Muhammadu Buhari has made tackling corruption a priority since he came to power in May 2015. A number of high-profile figures have been arrested already during his tenure, including former National Security Advisor Sambo Dasuki, while the head of Nigeria’s army has ordered all military officers to declare their assets in a bid to improve transparency.
An audit was started in December 2015 using biometric data and a bank verification number to identify the holders of bank accounts into which state salaries were being paid. The audit found that many civil servants receiving a salary did not correspond to the names on the accounts and that some were receiving salaries from several sources. Wages and other personnel costs represent 40 percent of total government expenditure, according to the Finance Ministry statement reported by Reuters on Sunday.
A total of 23,846 nonexistent workers were removed from the government payroll, according to Festus Akanbi, special adviser to Nigeria’s finance minister Kemi Adeosun. Akanbi said that 312,000 civil servants had so far been checked and that the ministry would now carry out “periodic checks and utilize computer-assisted audit techniques” in a bid to crack down on corruption in the public sector.
Corruption has long dogged the economy of Nigeria, Africa’s biggest oil producer and most populous country. The country’s anti-graft agency, the Economic and Financial Crimes Commission (EFCC), has recovered more than $2 trillion of stolen public funds since it was set up in 2003, Nigerian justice minister Abubakar Malami said earlier in February. Despite Buhari’s anti-corruption drive, a December 2015 report by Transparency International found that 75 percent of Nigerians believed that government corruption had increased over the previous 12 months.

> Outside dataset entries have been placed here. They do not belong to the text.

{"formula": "AuAgPt2", "sg": "P4mm", "xc": "r2SCAN", "Re(ε) at 633 nm": -11, "imaginary permittivity ε″ at 633 nm": 19}
{"formula": "Zr4IrAg", "sg": "P4/mmm", "xc": "r2SCAN", "electric field gradient (EFG) V_zz at silver nuclei [×10²¹ V/m²]": -5.52, "asymmetry parameter η of the Ag EFG tensor": 0.00}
DFT results

## Nowotny–Juza lithium zinc arsenide
LDA results
calculated Eg: 0.78 eV
lab value: band gap = 1.51 eV

## tetragonal ordered CdSe0.5Te0.5 in P-4m2, tetragonal
r2SCAN+D3(BJ) results
calculated Eg: 0.97 eV

## tetragonal HfSiC2 in P-4m2, tetragonal, under biaxial strain of +1.5% in the (001) plane
PBE0 results
remark: doubtful: the step to a band edge, which was taken from another method's bands, may not hold here
calculated Eg: 1.34 eV

## cubic ZrPtGe in F-43m, cubic, under biaxial strain of +1% in the (111) plane
GW (G0W0 from PBE) results
calculated Eg: 1.38 eV

## tetragonal ordered In0.25Ga0.75P in P-4m2, tetragonal
HSE06 results
calculated Eg: 2.12 eV

## tetragonal Li2HI in P4/mmm, tetragonal
HSE06 results
calculated Eg: 3.94 eV

## cubic NaLiSe in F-43m, cubic
HSE06 results
calculated Eg: 3.54 eV

## rhombohedral ordered Mg0.5Zn0.5Se in R-3m, rhombohedral, under biaxial strain of +2% in the (0001) plane
WC results
calculated Eg: 0.25 eV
| Crystal | Symmetry | Method | Result |
|---|---|---|---|
| Ti$_4$C$_2$S | Cmcm | DFT (r2SCAN) | resistivity × MFP, worst axis 25.8 ×10⁻¹⁶ Ω m² |
| Sc6RhPd5 | Cmmm | DFT (r2SCAN) | resistivity × MFP, worst axis 9.86 ×10⁻¹⁶ Ω m² |
| ZrCoP | Pnma | DFT (r2SCAN) | resistivity × MFP, worst axis 182 ×10⁻¹⁶ Ω m² |
| CrRh$_5$Ir$_2$ | I4/mmm | DFT (r2SCAN) | resistivity × MFP, worst axis 6.31 ×10⁻¹⁶ Ω m²; degree of spin polarization of the current 44 % |
| Co2NiPt | I-4m2 | DFT (r2SCAN) | resistivity × MFP, worst axis 8.15 ×10⁻¹⁶ Ω m²; degree of spin polarization of the current 35 % |
| Zr$_4$SnC$_2$ | Cmcm | DFT (r2SCAN) | resistivity × MFP, worst axis 32.3 ×10⁻¹⁶ Ω m² |
| Ti$_8$MnSn$_2$ | Immm | DFT (r2SCAN) | resistivity × MFP, worst axis 44.3 ×10⁻¹⁶ Ω m² |
| La$_2$Ni$_4$Ge$_3$Si | P-4m2 | DFT (r2SCAN) | resistivity × MFP, worst axis 24.8 ×10⁻¹⁶ Ω m² |
| ScPdAu4 | C2/m | DFT (r2SCAN) | resistivity × MFP, worst axis 17.1 ×10⁻¹⁶ Ω m² |
| HfTa$_4$Nb$_2$ | Ama2 | DFT (r2SCAN) | resistivity × MFP, worst axis 29.8 ×10⁻¹⁶ Ω m² |
| Rh$_3$Zn$_2$ | P4/mmm | DFT (r2SCAN) | resistivity × MFP, worst axis 32.7 ×10⁻¹⁶ Ω m² |
| Sc$_2$AuZn | P4/mmm | DFT (r2SCAN) | resistivity × MFP, worst axis 28.5 ×10⁻¹⁶ Ω m² |
| Ca$_4$Ni$_3$Cu | Pmm2 | DFT (r2SCAN) | resistivity × MFP, worst axis 29.1 ×10⁻¹⁶ Ω m² |
| Ni$_2$PtBi$_6$ | P-31m | r²SCAN+rVV10 | resistivity × MFP, worst axis 22.0 ×10⁻¹⁶ Ω m² |
| Ca$_3$Y$_3$Sn$_4$ | Amm2 | DFT (r2SCAN) | resistivity × MFP, worst axis 62.8 ×10⁻¹⁶ Ω m² |
| La$_2$Ge$_3$Si | Imm2 | DFT (r2SCAN) | resistivity × MFP, worst axis 19.0 ×10⁻¹⁶ Ω m² |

Nigeria’s economy is currently struggling, largely due to a global slump in oil prices. The country’s deficit is expected to double to 2.2 trillion naira ($11 billion) in 2016 and it’s seeking loans from the World Bank in order to finance its biggest ever budget. The West African giant is heavily dependent on oil, which constitutes more than 90 percent of the value of Nigerian exports. The country’s economic credibility has also been damaged by a fiasco surrounding the implementation of the budget. After Buhari announced it in December 2015, copies of the budget went missing from the Nigerian Senate and major irregularities—such as the discovery that 795 million naira ($4 million) had been set aside to update one ministry’s website—have resulted in the firing of the head of the budget office and the delay of Nigeria’s approving its fiscal plan for 2016.